Last Saturday night, Bonnie Raitt and Willie Nelson supplied one very good reason to vote for Dennis Kucinich for president: bringing those two to D.C. to sing duets at the inauguration. Among many other tunes, the headliners delivered an engaging version of “Getting Over You” Saturday night at the Austin Music Hall, as the Kucinich forces wrapped up a two-day local tour, during which the candidate filed for the Texas primary, raised money, fired up his supporters, and spoke out for peace on the steps of the Capitol. Indeed, “Peace” was the keynote of the weekend, not only in the new campaign song by Nelson, “Whatever Happened to Peace on Earth?” — composed, he said, on Christmas Day — but in the dominating theme of the candidate’s talks throughout his visit. “I am going to make the war in Iraq the defining issue of this race,” Kucinich told reporters after a Saturday morning forum at the Texas AFL-CIO headquarters on Lavaca.
Although the candidate addressed other issues — abandoning the World Trade Organization and NAFTA, establishing a national single-payer health plan, fighting for social and economic justice — by his own insistence it is the war that is driving his campaign. “We were wrong to get in, and it is wrong to stay,” Kucinich said. “And the longer we stay, the deeper we’re going to get involved — it will become another Vietnam.” Moreover, he argued, the war has already distorted national priorities and will make it increasingly difficult to sustain the financial effort necessary to do the other things on the agenda: revive the economy, create jobs, rebuild the infrastructure, expand education and health care — all those promises the candidates recite but will find very difficult to deliver.
Kucinich delivered variations on this theme throughout the weekend. At a Friday night fundraiser at Barr Mansion, in between the mellow singer-songwriters and the catered food, he noted the Garden of Eden motif of the remodeled barn’s mural and launched into an evocation of humanity’s “interconnectedness and interdependence.” He described his campaign as a means of fulfillment of “this commitment we are making to each other,” and noted the new year’s urgency to “assert the claims of all humanity for peace, for hope,” and the desire to “merge with all of creation.” If the rhetoric seemed more than a little heady for a political campaign, it was entirely in keeping with the decor, the local expressions of not-so-haute couture, and the constellation of stars that have gathered around Kucinich as the peace candidate. (Actors Mimi Kennedy and James Cromwell were prominent throughout the weekend, and among several others joining Nelson and Raitt on stage were Michelle Shocked, Tish Hinojosa, Kim Wilson, and Michael McDonald. If nothing else, Kucinich can surely lay claim to the All-Star Entertainer endorsements.)
At Saturday morning’s labor forum, Kucinich was a good bit less abstract, noting his own longtime union membership as well as his consistent opposition to international trade policies that he called responsible for both U.S. job losses and environmental degradation. “I’m not just a missionary to labor — I come from the House of Labor,” he said. “And when I’m president, I’ll cancel the WTO and NAFTA and return to bilateral trade relations that protect labor standards and environmental standards. … If you vote for me, you’re not just settling for what you can get — not just winning an election, but putting a brother in the White House.”
Kucinich is proud of being “the only candidate who has actually voted against this war,” and roundly rejects the notion that his policies or his campaign are exercises in idealism.

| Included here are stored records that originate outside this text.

Simulation summary

In1 Ir1 Rh6 (P4/mmm), +1.5% uniaxial strain parallel to [001] by DFT-HSE06 -> density of electronic states g(E) within roughly 0.2 eV on either side of the Fermi level 0.582 states/eV per atom
ordered Sr2InAu3Sn1.5Ge2.5 (Fmm2) by DFT-HSE06 -> calculated energy gap 0.00 eV
ZrNi2Cu3 (P6/mmm) by DFT-PBEsol -> formation energy -0.19 eV/atom
Al3 La2 Zn5 (P-4m2) by optB88-vdW (remark: doubtful) -> density of electronic states g(E) within roughly 0.2 eV on either side of the Fermi level 0.400 states/eV per atom
S1 Sb1 Y1 (P4/nmm) by rev-vdW-DF2 -> average volume per atom 24.1 A^3/atom
Hg1 S4 Sn1 Tl2 (C2) by DFT-HSE06 -> calculated minimum vertical band gap 2.318 eV, hole effective mass mh* harmonically averaged over directions 0.617 m_0
Be1 Cd3 Se2 Te2 (Pmm2) by SG4 -> average volume per atom 27.8 A^3/atom
C10H7F2N3O (P-1) by rVV10 -> average volume per atom 9.9 A^3/atom [observed: volume 10.66 Å³/atom (294 K, diffraction)]
B20 RuGe, uniaxial strain ∥ [001]: +1.5%, transverse dimensions constant by DFT-r2SCAN (remark: doubtful: the gap is so narrow that the bands may be crossed or inverted) -> calculated energy gap 0.12 eV [observed: unstrained RuGe (B20 cubic, P213): band gap 0.15 eV (ceramic, electrical resistivity)]
As2 B3 Ga1 N1 P1 (Cm) by GFN1-xTB (tight binding) -> wavenumber of the lowest-lying optical phonon at the Brillouin zone centre (negative if imaginary) 127.8 cm^-1
ordered Ga0.25Al0.75P0.5Sb0.5 (Amm2) by r²SCAN+D3(BJ) (remark: doubtful) -> effective mass of electrons 0.19 m_0
Ge4 Ni3 Pt1 Rh4 (P-43m), at a pressure of 12 GPa by DFT-r2SCAN -> average volume per atom 14.0 A^3/atom
HfTi3Si4 (Pmmm) by rev-vdW-DF2 -> density of electronic states g(E) within roughly 0.2 eV on either side of the Fermi level 0.565 states/eV per atom
PdSi (Pm-3m), at 3 GPa by DFT-HSE06 -> calculated energy gap 0.00 eV [observed: PdSi (B31, Pnma) at ambient pressure: band gap 0 eV (a metal, no gap)]
Br3 K1 Yb1 (Pm-3m) by r²SCAN+SOC -> average volume per atom 35.1 A^3/atom
C14H8S6 (P21/c), at 3 GPa by DD-RSH-CAM -> calculated energy gap 1.98 eV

DFT results

hexagonal WP (No. 187), P_i[0] defect, P-rich limit, 36-atom supercell by GGA-PBE (remark: doubtful: it includes the strain energy of another functional's geometry) → E_f 6.01 eV
trigonal ZrTi5N6 (No. 164), V_N[0] defect (site 2 of 3), supercell of 48 atoms by GGA-PBEsol → average displacement of first-nearest-neighbor atoms away from the defect site 0.074 Å, largest atomic shift in the host crystal 0.075 Å
monoclinic La3LuO6 (No. 8), (010) surface plane, 7.7-Å-thick slab by GGA-PBE → ionization potential 3.98 eV
NbNi3 (Pmmn), (100) surface, 6.3 Å film by r²SCAN → nearest-neighbor distance averaged over all atoms 2.487 Å, film thickness measured between the outermost atomic centers 4.170 Å, min. internuclear distance 2.420 Å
Computed values

Compound & Symmetry & Functional & Birefringence & Refractive index \\
\hline
InAl(BO3)2 & R-3, No. 148 & HSE06, of the electrons alone, at long wavelengths & 0.083 & 1.785 \\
Simulation summary

According to PBEsol, Ag$_3$Na$_3$O$_2$I$_2$ in P-4m2, No. 115 ((001) in-plane biaxial strain of +2%) has a lattice constant a of 4.728 Å, a lattice constant c of 8.826 Å, a density of 5.709 g/cm³, a mean distance to the nearest neighbour of 2.455 Å, a shortest distance from Ag to its first shell of neighbours of 2.148 Å and a longest distance from Ag to its first shell of neighbours of 2.373 Å.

N12 gives a two-dimensional (2D) nanosheet of TeSe₂ a VBM depth below vacuum of 5.0 eV.
PBEsol+DMFT predicts that HfFeGe (P4/nmm) has a largest paramagnetic-state d-shell local moment at long times of 0.204 Bohr magnetons and a largest instantaneous d-electron local moment of 1.715 Bohr magnetons.
MACE-MPA-0 (machine-learned potential) gives ordered Ba₀.₅Ca₀.₅PtGa (C2/m) a volume of 24 A^3/atom.
r²SCAN gives a neutral B interstitial in α-CTa2 (P-3m1) (27-atom cell, Ta-rich) a defect formation enthalpy ΔHf of 0.1 eV.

Simulation summary

PBEsol gives RhPdCr6 (No. 200) a DOS within ~0.4 eV of EF of 1.366 states/eV per atom and a formation energy referenced to the Pm-3n phases of Cr3Rh and Cr3Pd of 2.200 meV per atom.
Simulation summary

| Compound | Space group | System | Theory | Result |
|---|---|---|---|---|
| Ti3Pt2NiSi3 | P3m1 | - | r²SCAN | cell length a 4.079 Å; cell parameter along the c axis 10.00 Å; volumetric mass density 7.798 g cm⁻³; average distance from each atom to its closest neighbor 2.459 Å; min. Ni–1NN distance 2.379 Å; longest Ni bond length in the first coordination shell 2.474 Å |
| Ir3Co4Ag | Cm | - | GGA-PBEsol | cell length a 9.788 Å; lattice parameter b 2.662 Å; cell parameter along the c axis 8.961 Å; volumetric mass density 15.02 g cm⁻³; average distance from each atom to its closest neighbor 2.483 Å; conventional unit cell angle β 119.4 degrees |
| Nb2In | I4/mmm | - | r²SCAN | cell length a 3.499 Å; cell parameter along the c axis 9.488 Å; volumetric mass density 8.597 g cm⁻³; average distance from each atom to its closest neighbor 2.873 Å |
| ScHfNO2 | I212121 | -1% biaxial strain in the (001) plane | HSE | cell length a 5.306 Å; lattice parameter b 5.614 Å; cell parameter along the c axis 8.058 Å; volumetric mass density 7.457 g cm⁻³; average distance from each atom to its closest neighbor 2.051 Å; min. Hf–1NN distance 2.022 Å |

The only honest response to an immoral war, he insists, is U.S. withdrawal and turning the operation over to the United Nations and the Iraqis as soon as possible. He repeated that message on the Capitol steps Saturday afternoon to a surprisingly large and enthusiastic holiday crowd of nearly 1,000 people. “We are here because we disagree with those who insist that war is inevitable,” he declared. “We believe that peace is inevitable. … We are called upon to be witnesses for peace.” He went on to summarize a plan for handing over Iraq administration, contracting, and governmental transition to the UN, to be followed by rebuilding and U.S. reparations.
In conversation, Kucinich insisted the race for the Democratic nomination remains wide open and that he is in it to win at the national convention in August. Asked if he thought his forthright and uncompromising perspective could find a space in U.S. politics, he said, “I think it exists, but it needs a voice. I’m creating that space. I’m giving voice to the concerns that many Americans have, about getting out of Iraq. That’s why I say I’m making it a defining issue. It needs a voice — whether it’s the civil rights movement, the environmental movement, the women’s movement, or for the peace movement — getting out of Iraq. There needs to be a voice. So I’m the voice — and people can be heard, but also they can choose to vote for that voice.”